Evolution happens on a multi-generational timescale. Our bodies are not going to re-wire themselves fundamentally in the course of our lifetimes. We are the sack of meat that we occupy. My mind exists within the systems of the brain in my skull. That brain continues to function because its needs are maintained by the constant flow of blood from my beating heart. I am this shell. My consciousness is almost certainly tied to this body. Fighting my body is fighting myself. Fighting my humanity is only crippling my potential.

On a personal level, after years of study I have grown very skeptical of religious and spiritual paths that primarily seek to build up the inner self. My intentions and motivations are important only insofar as they cause me to act in accordance with my beliefs. The blood of Christ isn’t there to atone for my sins; I must atone with my own hands. Sitting to meditate is only valuable insofar as it allows me to maintain enough presence of mind to channel my energy into productive action. There is no magick in this world brought about by chanting in a circle, beseeching the spirits of Nature, and then promptly sitting on your ass and waiting for something to happen; there is only the magic of focusing your thoughts into action in tandem with those around you to make meaningful change.

The society in which we find ourselves is overwhelmingly influenced by neoliberal ideology, which tells us in part that our individual actions in a market-based economy are what truly matter. Feel concerned about climate change? Buy a hybrid car. Angry that Nike is paying millions of dollars to Colin Kaepernick? Burn your Nikes and post the video to YouTube. Want to show your Christian values? Buy a sandwich from Chick-Fil-A. Want to show the world what a socialist you are? Buy a snarky t-shirt made in a factory in China. In my view, a neoliberal-influenced religion would primarily be concerned with self-improvement. As a literal card-carrying socialist, I’m far more concerned with collective improvement through direct action. Where a neoliberal religion would serve to calm you down and help you build up a rich inner peace with what is, my anarchist religion would find it much more preferable for you to get angry enough to start smashing the hierarchies around you that keep you imprisoned.
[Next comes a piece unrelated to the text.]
["Ga", 0.0, 0.0, 0.3816], ["Ga", 0.1667, 0.3333, 0.3816], ["Ga", 0.3333, 0.6667, 0.3816], ["Ga", 0.3333, 0.1667, 0.3816], ["Ga", 0.5, 0.5, 0.3816], ["Ga", 0.6667, 0.8333, 0.3816], ["Ga", 0.5, 0.0, 0.3816], ["Ga", 0.6667, 0.3333, 0.3816], ["Ga", 0.8333, 0.6667, 0.3816], ["Ga", 0.8333, 0.1667, 0.3816], ["N", 0.1667, 0.6667, 0.3678], ["N", 0.3333, 1.0, 0.3678], ["N", 0.1667, 0.1667, 0.3678], ["N", 0.3333, 0.5, 0.3678], ["N", 0.5, 0.8333, 0.3678], ["N", 0.5, 0.3333, 0.3678], ["N", 0.6667, 0.6667, 0.3678], ["N", 0.8333, 1.0, 0.3678], ["N", 0.6667, 0.1667, 0.3678], ["N", 0.8333, 0.5, 0.3678], ["N", 0.0, 0.8333, 0.3678], ["N", 1.0, 0.3333, 0.3678], ["H", 0.3333, 1.0, 0.3457], ["H", 0.1667, 0.1667, 0.3457], ["H", 0.3333, 0.5, 0.3457], ["H", 0.5, 0.8333, 0.3457], ["H", 0.6667, 0.6667, 0.3457], ["H", 0.6667, 0.1667, 0.3457], ["H", 0.8333, 0.5, 0.3457], ["H", 0.0, 0.8333, 0.3457], ["H", 1.0, 0.3333, 0.3457], ["Ga", 0.9978, 0.4997, 0.9986], ["Ga", 0.1618, 0.8325, 0.9991], ["Ga", 0.9927, 0.9965, 0.9998], ["Ga", 0.1628, 0.3291, 0.0081], ["Ga", 0.3259, 0.6611, 0.9987], ["Ga", 0.3339, 0.1655, 0.9976], ["Ga", 0.4973, 0.5004, 0.0016], ["Ga", 0.6665, 0.8334, 0.9996], ["Ga", 0.4945, 0.9959, 0.9986], ["Ga", 0.6617, 0.3276, 0.0005], ["Ga", 0.8304, 0.6641, 0.9998], ["Ga", 0.8266, 0.1623, 0.0018], ["N", 0.163, 0.6653, 0.0131], ["N", 0.3286, 0.998, 0.0134], ["N", 0.1651, 0.1627, 0.0135], ["N", 0.3283, 0.4984, 0.0147], ["N", 0.4947, 0.8277, 0.0126], ["N", 0.4962, 0.3318, 0.0137], ["N", 0.6659, 0.6672, 0.0143], ["N", 0.8298, 0.9983, 0.0148], ["N", 0.6594, 0.161, 0.0145], ["N", 0.8307, 0.4955, 0.0137], ["N", 0.9962, 0.8319, 0.0137], ["N", 0.9967, 0.3327, 0.014], ["Ga", 0.1664, 0.6669, 0.0555], ["Ga", 0.3329, 0.9996, 0.0554], ["Ga", 0.1671, 0.1638, 0.0566], ["Ga", 0.3347, 0.5021, 0.0572], ["Ga", 0.4997, 0.8332, 0.0553], ["Ga", 0.4994, 0.3325, 0.0558], ["Ga", 0.6677, 0.6677, 0.0561], ["Ga", 0.8328, 0.9992, 0.0564], ["Ga", 0.6647, 0.1655, 0.0563], ["Ga", 0.833, 0.4996, 0.0558], ["Ga", 0.9997, 0.8328, 0.0558], ["Ga", 0.9979, 0.3338, 0.057], ["N", 0.0, 0.5, 0.0699], ["N", 0.1667, 0.8333, 0.0699], ["N", 0.0, 0.0, 0.0699], ["N", 0.1667, 0.3333, 0.0699], ["N", 0.3333, 0.6667, 0.0699], ["N", 0.3333, 0.1667, 0.0699], ["N", 0.5, 0.5, 0.0699], ["N", 0.6667, 0.8333, 0.0699], ["N", 0.5, 0.0, 0.0699], ["N", 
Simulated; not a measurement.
{"formula": "CrTiAsO6", "space_group": "P-31c", "property": "band gap", "method": {"name": "HSE06, without phonons or spin–orbit coupling", "program": "dft", "known_error": "In our tests on 44 magnetic insulators of 3d metals, HSE06 missed the measured gap, mostly an edge of absorption, by 0.7 eV on average, and was usually too wide."}, "notes": ["Whether the gap is direct is judged in the zone of the magnetic cell, which is twice as large as the crystal's primitive cell and folds its bands.", "Excitations within a partly filled d shell can absorb light far below this gap.", "The remaining notes are on the crystal's structure and ground state.", "r²SCAN+U can choose the wrong magnetic order, or give one to a crystal that really has none."], "values": {"band_gap_eV": 3.84, "gap_type": "direct", "least_direct_gap_eV": 3.84, "sizes_of_the_largest_moments_within_atomic_spheres_μB": {"Cr": 2.52}}, "structure": {"cell": {"a": 4.88, "c": 8.569}, "sites": [["Cr", "2b", 0, 0, 0], ["Ti", "2c", "1/3", "2/3", 0.25], ["As", "2d", "2/3", "1/3", 0.25], ["O", "12i", 0.0183, 0.3558, 0.6316]], "relaxed_in": "r²SCAN+U (U = 1 eV on Cr and 1.4 eV on Ti)", "starting_structure": "a calculated one from the Alexandria database"}, "ground_state": {"method": "r²SCAN+U", "program": "dft", "energy_above_hull_meV_per_atom": 84, "band_gap_eV": 2.54, "magnetic_order": "antiferromagnetic"}, "run_times": {"this_property": ["HSE06 single point with band energies (36 atoms, 24 k-points, bands at 6 k-points, spin-polarised): 2.2 min on 16 vCPUs (AMD EPYC)."]}}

Please don’t take any of these things as an indictment or condemnation of Buddhism. As I said, I was a shitty Buddhist. It wasn’t my religion; it just had enough in common with it that I was mistaken. Solidarity with my socialist Buddhist comrades who are willing to stand shoulder-to-shoulder with me to reduce suffering of all beings, giving more people a chance at enlightenment. And solidarity with the Christians out there who embrace the proud tradition of working for social and economic justice in the name of Christ, for that matter. If you’re willing to work this non-theistic anarcho-commie Witch, she’s ready to fight and bleed right alongside you. One of my best friends on this planet is a socialist Muslim journalist turned social worker. We don’t have to agree theologically to be comrades, and I hope my strong words about my own beliefs won’t make you think I don’t respect yours. I’ve just recognized over time that other religious paths aren’t mine, and talking about our differences and similarities helps me articulate in words what my own beliefs and practices are to anyone who cares to read.